XRP Slips to $1.14, Four-Month Low as Whale Activity Dries Up

XRP tumbled to $1.14 on Wednesday, its lowest mark in four months, dragged down by a broad market sell-off rather than any token-specific shock. The price slide comes as on-chain data shows whale withdrawals from Binance hit their weakest point in four years, and technical indicators flash bearish across multiple timeframes.

Technical trouble in the charts

XRP is now trading below its 7-day, 14-day, and 30-day moving averages — a clear short-term downtrend. Weekly exponential moving averages between $1.50 and $1.78 have consistently rejected every rebound attempt, forming a stubborn ceiling overhead. The 200-day moving average around $1.64 marks the line between bullish and bearish regimes. XRP hasn't touched that level in weeks.

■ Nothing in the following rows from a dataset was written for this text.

According to ML-r²SCAN, TiCr<sub>2</sub>Al<sub>4</sub> (No. 6) has an interband contribution to ε<sub>2</sub> at 1.25 eV of 30.6.
At the ML-r²SCAN level, La<sub>4</sub>Tl<sub>2</sub>Ga<sub>2</sub>C<sub>3</sub>N<sub>3</sub> (No. 187) shows an interband contribution to ε<sub>2</sub> at 1.25 eV of 11.7.
According to ML-r²SCAN, TiCu<sub>2</sub>Au<sub>3</sub> (No. 123) has an interband contribution to ε<sub>2</sub> at 1.25 eV of 24.6.
At the ML-r²SCAN level, Ti7Bi2 (P-62m) shows an interband contribution to ε<sub>2</sub> at 1.25 eV of 34.8.
According to ML-r²SCAN, Sr<sub>3</sub>Au<sub>3</sub>Al<sub>8</sub> (No. 71) has an interband contribution to ε<sub>2</sub> at 1.25 eV of 30.1.
At the ML-r²SCAN level, Ba<sub>2</sub>AlZn<sub>3</sub>Ga<sub>3</sub>Si (No. 47) shows an interband contribution to ε<sub>2</sub> at 1.25 eV of 21.6.
At the ML-r²SCAN level, LaRaTiO<sub>2</sub> (No. 107) shows an interband contribution to ε<sub>2</sub> at 1.25 eV of 11.9.
At the ML-r²SCAN level, Sr<sub>3</sub>Y<sub>2</sub>BIr<sub>3</sub>S (No. 160) shows an interband contribution to ε<sub>2</sub> at 1.25 eV of 12.6.
At the ML-r²SCAN+rVV10 level, Sr3Hg2Sb4 (C2/m) shows an interband contribution to ε<sub>2</sub> at 1.25 eV of 7.0.
At the ML-r²SCAN+rVV10 level, RhNbSe<sub>4</sub> (No. 10) shows an interband contribution to ε<sub>2</sub> at 1.25 eV of 13.0.
According to ML-r²SCAN, Mg<sub>3</sub>RhIr<sub>2</sub>Sc<sub>3</sub> (No. 189) has an interband contribution to ε<sub>2</sub> at 1.25 eV of 31.3.
According to ML-r²SCAN, ZnGa<sub>2</sub>Sb<sub>2</sub>Pd<sub>3</sub>Au<sub>11</sub> (No. 12) has an interband contribution to ε<sub>2</sub> at 1.25 eV of 36.8.
According to ML-r²SCAN, Cr<sub>3</sub>Al<sub>2</sub>B<sub>2</sub> (No. 65) has an interband contribution to ε<sub>2</sub> at 1.25 eV of 24.8.
According to ML-r²SCAN, Mg<sub>4</sub>Si<sub>3</sub>Zn (No. 123) has an interband contribution to ε<sub>2</sub> at 1.25 eV of 12.4.
According to ML-r²SCAN, Bi<sub>3</sub>WMo (No. 12) has an interband contribution to ε<sub>2</sub> at 1.25 eV of 24.6.
According to ML-r²SCAN, Ti<sub>4</sub>Se<sub>2</sub>C (No. 139) has an interband contribution to ε<sub>2</sub> at 1.25 eV of 24.0.
According to ML-r²SCAN, Au3CuGaSn (P21/m) has an interband contribution to ε<sub>2</sub> at 1.25 eV of 42.8.
According to ML-r²SCAN, ZrHf<sub>2</sub>N<sub>4</sub> (No. 63) has an interband contribution to ε<sub>2</sub> at 1.25 eV of 2.98.
At the ML-r²SCAN level, YSc3In2Co3Rh3 (Pm) shows an interband contribution to ε<sub>2</sub> at 1.25 eV of 28.8.
At the ML-r²SCAN level, YHf<sub>3</sub>Al<sub>8</sub> (No. 132) shows an interband contribution to ε<sub>2</sub> at 1.25 eV of 30.0.
According to ML-r²SCAN+rVV10, Zn<sub>4</sub>Cu<sub>3</sub>Bi<sub>8</sub> (No. 115) has an interband contribution to ε<sub>2</sub> at 1.25 eV of 33.8.
According to ML-r²SCAN+rVV10, La<sub>3</sub>Y<sub>3</sub>NbBi<sub>18</sub>Se<sub>2</sub> (No. 7) has an interband contribution to ε<sub>2</sub> at 1.25 eV of 34.7.
At the ML-r²SCAN+rVV10 level, RhNb<sub>3</sub>S<sub>8</sub> (No. 12) shows an interband contribution to ε<sub>2</sub> at 1.25 eV of 9.7.
According to ML-r²SCAN, BaCaMg15Ga12Pd5Rh2 (P1) has an interband contribution to ε<sub>2</sub> at 1.25 eV of 35.7.
According to ML-r²SCAN, Zn<sub>2</sub>ZrIn<sub>4</sub>Ga (No. 123) has an interband contribution to ε<sub>2</sub> at 1.25 eV of 53.5.
According to ML-r²SCAN, Y<sub>6</sub>PtAu<sub>5</sub> (No. 26) has an interband contribution to ε<sub>2</sub> at 1.25 eV of 25.6.
According to ML-r²SCAN, HoCuSi (No. 194) has an interband contribution to ε<sub>2</sub> at 1.25 eV of 38.2.
According to ML-r²SCAN, RhIn4 (P4/nbm) has an interband contribution to ε<sub>2</sub> at 1.25 eV of 24.8.
According to ML-r²SCAN, Ti2MnFeNi2Ga2 (Pc) has an interband contribution to ε<sub>2</sub> at 1.25 eV of 26.8.
According to ML-r²SCAN, TaMg<sub>3</sub>Cu<sub>2</sub> (No. 123) has an interband contribution to ε<sub>2</sub> at 1.25 eV of 33.5.
According to ML-r²SCAN, Sn<sub>4</sub>PdIn<sub>3</sub> (No. 123) has an interband contribution to ε<sub>2</sub> at 1.25 eV of 49.1.
According to ML-r²SCAN, La<sub>3</sub>PdAl<sub>4</sub> (No. 59) has an interband contribution to ε<sub>2</sub> at 1.25 eV of 31.8.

Estimates from a network trained on simulations for known or invented materials (not simulated directly):

ML-r²SCAN+rVV10 run on a-(ZnO)0.49(BaO)0.37(TiO2)0.14 (remark: a learned potential made the glass) finished: formation energy = -2.45 eV/atom
ML-r²SCAN+rVV10 run on amorphous Al86Hf14 oxynitride with 46% N (remark: a learned potential made the glass) finished: formation energy = -2.37 eV/atom
ML-r²SCAN+rVV10 run on amorphous Si82Mg15Al3 oxide (remark: a learned potential made the glass) finished: formation energy = -2.97 eV/atom
ML-r²SCAN+rVV10 run on a-Al54B22N24 (2.785 g/cm3) (remark: a learned potential made the glass) finished: formation energy = -0.39 eV/atom
ML-r²SCAN+rVV10 run on amorphous Si71B20Zr9 oxide (remark: a learned potential made the glass) finished: formation energy = -2.94 eV/atom
ML-r²SCAN+rVV10 run on a-Si19N21O3H57 (2.627 g/cm3) (remark: a learned potential made the glass) finished: formation energy = -0.44 eV/atom
ML-r²SCAN+rVV10 run on a-Hf0.81Ba0.14Al0.05O0.734N0.734 (remark: a learned potential made the glass) finished: formation energy = -2.63 eV/atom
ML-r²SCAN+rVV10 run on a-(ZrO2)0.675(La2O3)0.225(Ta2O5)0.099 (remark: a learned potential made the glass) finished: formation energy = -3.64 eV/atom
ML-r²SCAN+rVV10 run on a-Sn40In11Se49 (remark: a learned potential made the glass) finished: formation energy = -0.30 eV/atom
ML-r²SCAN+rVV10 run on a-Si13P6Se50S31 (remark: a learned potential made the glass) finished: formation energy = -0.19 eV/atom
ML-r²SCAN+rVV10 run on Te25.7Ti5.1La3O66.2 glass (remark: a learned potential made the glass) finished: formation energy = -1.64 eV/atom
ML-r2SCAN run on Co62Mo33Zr5 metallic glass (remark: a learned potential made the glass) finished: formation energy = 0.19 eV/atom
ML-r2SCAN run on Y67Cu33 metallic glass (remark: a learned potential made the glass) finished: formation energy = -0.06 eV/atom
ML-r²SCAN+rVV10 run on a-(Bi2O3)0.471(TiO2)0.529 (remark: a learned potential made the glass) finished: formation energy = -2.14 eV/atom
ML-r²SCAN+rVV10 run on a-(GeO2)0.54(TiO2)0.36(SiO2)0.1 (remark: a learned potential made the glass) finished: formation energy = -2.38 eV/atom
ML-r²SCAN+rVV10 run on a-Ge75Sb25 (at.%) (remark: a learned potential made the glass) finished: formation energy = 0.20 eV/atom
ML-r²SCAN+rVV10 run on a-Si0.51Nb0.39Ta0.1O1.633N0.408 (remark: a learned potential made the glass) finished: formation energy = -2.51 eV/atom
ML-r²SCAN+rVV10 run on a-(ZnO)0.46(SnO2)0.22(GeO2)0.2(HfO2)0.12 (remark: a learned potential made the glass) finished: formation energy = -1.96 eV/atom
ML-r²SCAN+rVV10 run on amorphous Ti41Nb32In27 oxide (remark: a learned potential made the glass) finished: formation energy = -2.84 eV/atom
ML-r2SCAN run on amorphous C39Ni37W15Ti9 (remark: a learned potential made the glass) finished: formation energy = 0.12 eV/atom
ML-r2SCAN run on Mo53Ti12B35 metallic glass (remark: a learned potential made the glass) finished: formation energy = -0.14 eV/atom
ML-r²SCAN+rVV10 run on a-(TiO2)0.43(ZrO2)0.39(BaO)0.18 (remark: a learned potential made the glass) finished: formation energy = -3.49 eV/atom
ML-r²SCAN+rVV10 run on Hf13.6Al12.1Sc8.1Si2.9O63.3 glass (remark: a learned potential made the glass) finished: formation energy = -3.53 eV/atom
ML-r²SCAN+rVV10 run on Si24.3Al5.6La3.9B1.4O64.9 glass (remark: a learned potential made the glass) finished: formation energy = -3.08 eV/atom
ML-r²SCAN+rVV10 run on amorphous H30C51Zn19 at 2.061 g/cm³ (remark: a learned potential made the glass) finished: formation energy = 0.23 eV/atom
ML-r2SCAN run on Co41Fe36Nb10B13 metallic glass (remark: a learned potential made the glass) finished: formation energy = 0.04 eV/atom
ML-r²SCAN+rVV10 run on a-Ge6Te67Se27 (remark: a learned potential made the glass) finished: formation energy = 0.08 eV/atom
ML-r2SCAN run on Ca75Fe16Mg9 metallic glass (remark: a learned potential made the glass) finished: formation energy = 0.12 eV/atom
ML-r²SCAN+rVV10 run on a-(Ta2O5)0.53(Y2O3)0.26(Nb2O5)0.21 (remark: a learned potential made the glass) finished: formation energy = -3.21 eV/atom
ML-r²SCAN+rVV10 run on amorphous Sn41In37W22 oxide (remark: a learned potential made the glass) finished: formation energy = -1.89 eV/atom
ML-r²SCAN+rVV10 run on amorphous As43In17Se40 (remark: a learned potential made the glass) finished: formation energy = -0.19 eV/atom
ML-r²SCAN+rVV10 run on a-(ZnO)0.72(Ga2O3)0.086(SnO2)0.137(Al2O3)0.057 (remark: a learned potential made the glass) finished: formation energy = -1.84 eV/atom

Output of a DFT surrogate (not calculations).

We ran ML-HSE06+SOC on the InAlAs (81.25% In)/GaAsSb (93.75% Sb) heterojunction, (110) orientation, at the in-plane lattice constant of In$_{0.75}$Al$_{0.25}$As (remark: this method failed a lab check) and found that its VBO (In$_{0.8125}$Al$_{0.1875}$As − GaAs$_{0.0625}$Sb$_{0.9375}$) is -0.79 eV.
We ran ML-r2SCAN meta-GGA on the Pt$_{9}$Sn$_{2}$Ge(101) surface (P4/mmm, No. 123) and found that its E$_{vac}$ − E$_{F}$ is 4.97 eV.
When a-La$_{0.85}$Hf$_{0.15}$O$_{1.35}$N$_{0.15}$ is calculated with ML-r2SCAN meta-GGA (remark: a learned potential made the glass), the total dielectric constant (electronic + ionic) is 26.3.
We ran ML-r2SCAN meta-GGA on Cu$_{2}$WO$_{5}$ (C2/m, No. 12) and found that its electron effective mass m* is 10.1 m_0.
We ran ML-r2SCAN meta-GGA on an isolated Sn solute atom in palladium and found that its enthalpy of dissolution of the solute from its elemental form is -2.04 eV.
When the β-Al$_{1.5}$In$_{0.25}$Ga$_{0.25}$O$_{3}$/β-Al$_{0.5}$In$_{0.25}$Ga$_{1.25}$O$_{3}$ heterojunction, ($\bar{2}$01) orientation, at the in-plane lattice constant of β-Ga$_{2}$O$_{3}$ is calculated with an ML model of a dielectric-dependent hybrid+SOC (remark: this method failed a lab check), the VBO (β-Al$_{1.5}$In$_{0.25}$Ga$_{0.25}$O$_{3}$ − β-Al$_{0.5}$In$_{0.25}$Ga$_{1.25}$O$_{3}$) is -0.34 eV.
When La$_{3}$GeI$_{3}$ (I4$_{1}$32, No. 214) is calculated with ML-r2SCAN+rVV10, the estimated bandgap energy is 0.00 eV.
When the ML MoS$_{2}$/NbC(100) interface is calculated with ML-r2SCAN+rVV10, the energy per unit area to separate the interface into unrelaxed slabs is 0.73 J/m2.
When Rb$_{2}$TiCl$_{4}$F$_{2}$ (C2/m, No. 12) is calculated with ML-r2SCAN meta-GGA, the ion-clamped dielectric constant (r²SCAN) is 2.79.
When SbAsSe$_{3}$ (P2$_{1}$/m, No. 11) is calculated with ML-r2SCAN+rVV10, the effective mass (holes) is 0.47 m_0.
When the (001) face of mercury(II) tetrathiocyanatocobaltate(II) (I$\bar{4}$, No. 82) is calculated with ML-r2SCAN meta-GGA, the ionization potential is 6.46 eV.
When the niobium subcarbide(102) surface (Pbcn, No. 60) is calculated with ML-r2SCAN meta-GGA, the specific surface energy is 2.95 J/m2.
When W$_{50}$B$_{29}$Ni$_{21}$ metallic glass is calculated with ML-r2SCAN meta-GGA (remark: a learned potential made the glass; the modulus is about 15% above a fully relaxed glass's), the tensile modulus is 256 GPa.
When CuCo$_{2}$Se$_{3}$ (P2/m, No. 10) is calculated with ML-HSE06 hybrid DFT, the estimated bandgap energy is 0.00 eV.
When Ca$_{4}$GeRh$_{3}$ (I4/mmm, No. 139) is calculated with ML-r2SCAN meta-GGA, the bulk modulus is 67 GPa.
We ran ML-r2SCAN+U on Cu$_{7}$PdO$_{6}$ (Fmm2, No. 42) (remark: without LO-TO splitting) and found that its top zone-centre optical mode is 657 cm⁻¹.
We ran ML-r2SCAN meta-GGA on a-Si$_{0.59}$Al$_{0.27}$Sr$_{0.14}$O$_{1.233}$N$_{0.328}$ (remark: a learned potential made the glass) and found that its ΔE$_{f}$ is -2.61 eV/atom.
We ran ML-r2SCAN meta-GGA on Hf$_{3}$ZrGe$_{2}$ (Fmm2, No. 42) and found that its ΔE$_{f}$ is -0.75 eV/atom.
We ran ML-r2SCAN meta-GGA on ZrTi$_{3}$S$_{6}$ (P$\bar{3}$1c, No. 163) and found that its estimated bandgap energy is 0.00 eV.
When the MgS$_{4}$In(100) surface (F$\bar{4}$3m, No. 216) is calculated with ML-GGA-PBEsol, the E$_{vac}$ − E$_{F}$ is 5.48 eV.
We ran ML-r2SCAN+rVV10 on MnThPo$_{3}$ (Cmc2$_{1}$, No. 36) (remark: without LO-TO splitting) and found that its top zone-centre optical mode is 171 cm⁻¹.
When K$_{4}$Mg$_{3}$Cl$_{10}$ (I4/mmm, No. 139) is calculated with ML-r2SCAN+rVV10, the electron effective mass m* is 0.46 m_0.
When CaAu5 on ZnSe(110) is calculated with ML-r2SCAN with HSE06 band edges (remark: this method failed a lab check), the barrier height Φ$_{Bn}$ is 0.82 eV.
When the point defect Ge$_\text{i}$ in GeBi$_{2}$Te$_{4}$ (R3m, No. 160) (at the chemical potential limit most favorable to the defect) is calculated with ML-r2SCAN+rVV10 with HSE06 band edges (remark: further charges may be stable), the formation energy with the Fermi level at midgap is 1.04 eV.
# Predictions of a model fitted to DFT

Crystal  Space group  System  Method  Remark  Result
BiIMgSr  P-1, #2  -  ML-r2SCAN+rVV10  without LO-TO splitting  top zone-centre optical mode 246 cm-1
GaGeIr4Sr  Cmmm, #65  -  ML-r2SCAN+rVV10  -  modulus of rigidity 77 GPa
AgCu2RhSc3Si2  P-4m2, #115  -  ML-DFT (r2SCAN)  -  heat of formation -0.63 eV/atom
Mg2PdTe6  P21/c  (010) surface  ML-r2SCAN+rVV10  -  WF 4.96 eV
Ba2GeS4  Pnma  -  ML-G0W0 with spin-orbit coupling  -  estimated electronic band gap 4.05 eV
crystalline Cu on amorphous HfSiO4 with 2 O/nm² between them  -  -  ML-DFT (r2SCAN)  a learned potential made the glass  work per unit area to separate the interface without relaxation 1.13 J m⁻²
β-Al1.25In0.25Ga0.5O3/β-Al0.75Ga1.25O3 on β-Al1.5In0.5O3(010)  -  -  an ML model of a dielectric-dependent hybrid + SOC  this method failed a lab check  conduction-band edge of β-Al0.75Ga1.25O3 above that of β-Al1.25In0.25Ga0.5O3 0.05 eV
bilayer BiHF2  -  -  ML-r2SCAN+rVV10  this method failed a lab check  work of adhesion 0.467 J m⁻²
B2HfS6Sr  R-3, #148  at a temperature of 300 K  ML-DFT (r2SCAN)  -  kL (no isotope scattering) 2.13 W/m·K
NaSbO3/Ba0.5Sr0.5Zr0.75Sn0.25O3 (substrate: LSAT(001))  -  -  an ML model of a dielectric-dependent hybrid + SOC  this method failed a lab check  conduction-band edge of Ba0.5Sr0.5Zr0.75Sn0.25O3 above that of NaSbO3 2.95 eV
CoHfV2  Pmma, #51  -  ML-DFT (r2SCAN)  -  plasma energy ħω_p 3.31 eV
Al0.64Si0.23Sc0.13OxNy glass (N/(N+O) = 0.32)  -  -  ML-r2SCAN+rVV10  a learned potential made the glass  Young's modulus 163 GPa
Pd  Fm-3m  dilute Nb solute  ML-DFT (r2SCAN)  -  solution energy referenced to the solute's elemental chemical potential -2.61 eV
F5O5Rh2Yb3  Cm, #8  at a temperature of 300 K  ML-r2SCAN+rVV10  -  kL (no isotope scattering) 5.1 W/m·K
Ca2O18Sn3SrTe3  P312, #149  temperature: 300  ML-DFT (r2SCAN)  -  average LTC at 300 K excluding isotope scattering, from r2SCAN Boltzmann transport calculations 6.3 W/m·K
Ge(111) with a ScCu overlayer  -  -  ML-DFT (r2SCAN)  -  interfacial energy -1.04 J m⁻²
Na2O  R-3m, #166  -  ML-r2SCAN and r2SCAN+rVV10  -  optical permittivity ε_opt 2.81
K2Al4GeSiAs2  P3m1  -  ML-hybrid DFT (HSE06)  -  estimated electronic band gap 0.76 eV
Ga3LaMn16Ni3Ti14  Imm2, #44  -  ML-DFT (r2SCAN)  -  plasma energy ħω_p 1.47 eV
HfMgRuSn  P-6m2, #187  -  ML-DFT (r2SCAN)  -  estimated electronic band gap 0.00 eV
La2Dy4Th4Pd3Pt3  Pm-3n  -  ML-r2SCAN, quasi-harmonic to first order  -  direction-averaged linear expansion coefficient αL(300 K) computed with the r2SCAN functional 9.5 10⁻⁶/K
La2O3-PbO-ZrO2-SiO2 glass (40 mol% PbO, 11.4 mol% ZrO2 and 5.7 mol% SiO2, balance La2O3)  -  -  ML-r2SCAN+rVV10  a learned potential made the glass  per-atom formation energy -3.06 eV/atom
TiNbMo2N2  P4mm  neutral N vacancy, N-rich  ML-DFT (r2SCAN)  -  formation energy E_f 2.88 eV
CuPd(110) on SiO2(111) (α-cristobalite structure)  -  -  ML-r2SCAN+rVV10 with HSE06 band edges  -  Schottky barrier to the conduction band 5.00 eV
Cs2Nb2S6  Immm  -  ML-r2SCAN+rVV10  without LO-TO splitting  top zone-centre optical mode 455 cm-1
Ag11AlLi4  I4/mmm, #139  -  ML-DFT (r2SCAN)  -  plasma energy ħω_p 6.72 eV
I4/mmm In(101) on P-62m Pd2Ge(11-21)  -  -  ML-r2SCAN+rVV10  this method failed a lab check  interfacial work of separation 1.93 J m⁻²
Ba3Fe3Pd4  Amm2, #38  -  ML-DFT (r2SCAN)  -  estimated electronic band gap 0.00 eV
N6Si2Sr5  C2/m, #12  interstitial Sr, under the most favorable growth conditions for the defect  ML-r2SCAN with HSE06 band edges  further charges may be stable  defect formation energy E^f for a mid-gap Fermi level 2.88 eV
Ag2AlBO4  I-4, #82  -  ML-DFT (r2SCAN)  -  average LTC at 300 K excluding isotope scattering, from r2SCAN Boltzmann transport calculations 2.51 W/m·K
In0.125Al0.375Ga0.5N/Ga0.125Al0.875N (substrate: AlN(0001))  -  -  ML-HSE06 + SOC  this method failed a lab check  conduction-band edge of Al0.875Ga0.125N above that of In0.125Al0.375Ga0.5N 1.23 eV
F6H14N2O6P2S4U2  P21/c, #14  -  ML-r2SCAN+rVV10  -  compression modulus 30.0 GPa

The immediate support floor sits at $1.14, with $1.11 (February's low) and $1.00 (the monthly Bollinger band floor) waiting below if that breaks. A drop through $1.14 would open the door to more pain.

Whale withdrawals hit a four-year low

Over the past 30 days, large holders pulled just 978 million XRP from Binance — the lowest monthly figure since 2021. CryptoQuant data confirms that big-money accumulation has effectively stalled during this decline. That's a worrying sign, because whale deposits to exchanges often precede sells, but withdrawals signal holding or cold storage. The slowdown suggests whales are sitting on their hands.

What could turn it around

For XRP to recover, three things need to align: the $1.14 support must hold, whale withdrawals need to pick back up, and the U.S. Congress needs to pass the CLARITY Act floor vote before the August recess. The bill — which would settle the regulatory status of digital assets like XRP — is the biggest XRP-specific catalyst on the horizon. No floor date has been set yet.

Until then, XRP's fate is mostly tied to the broader market. That hasn't been kind this week.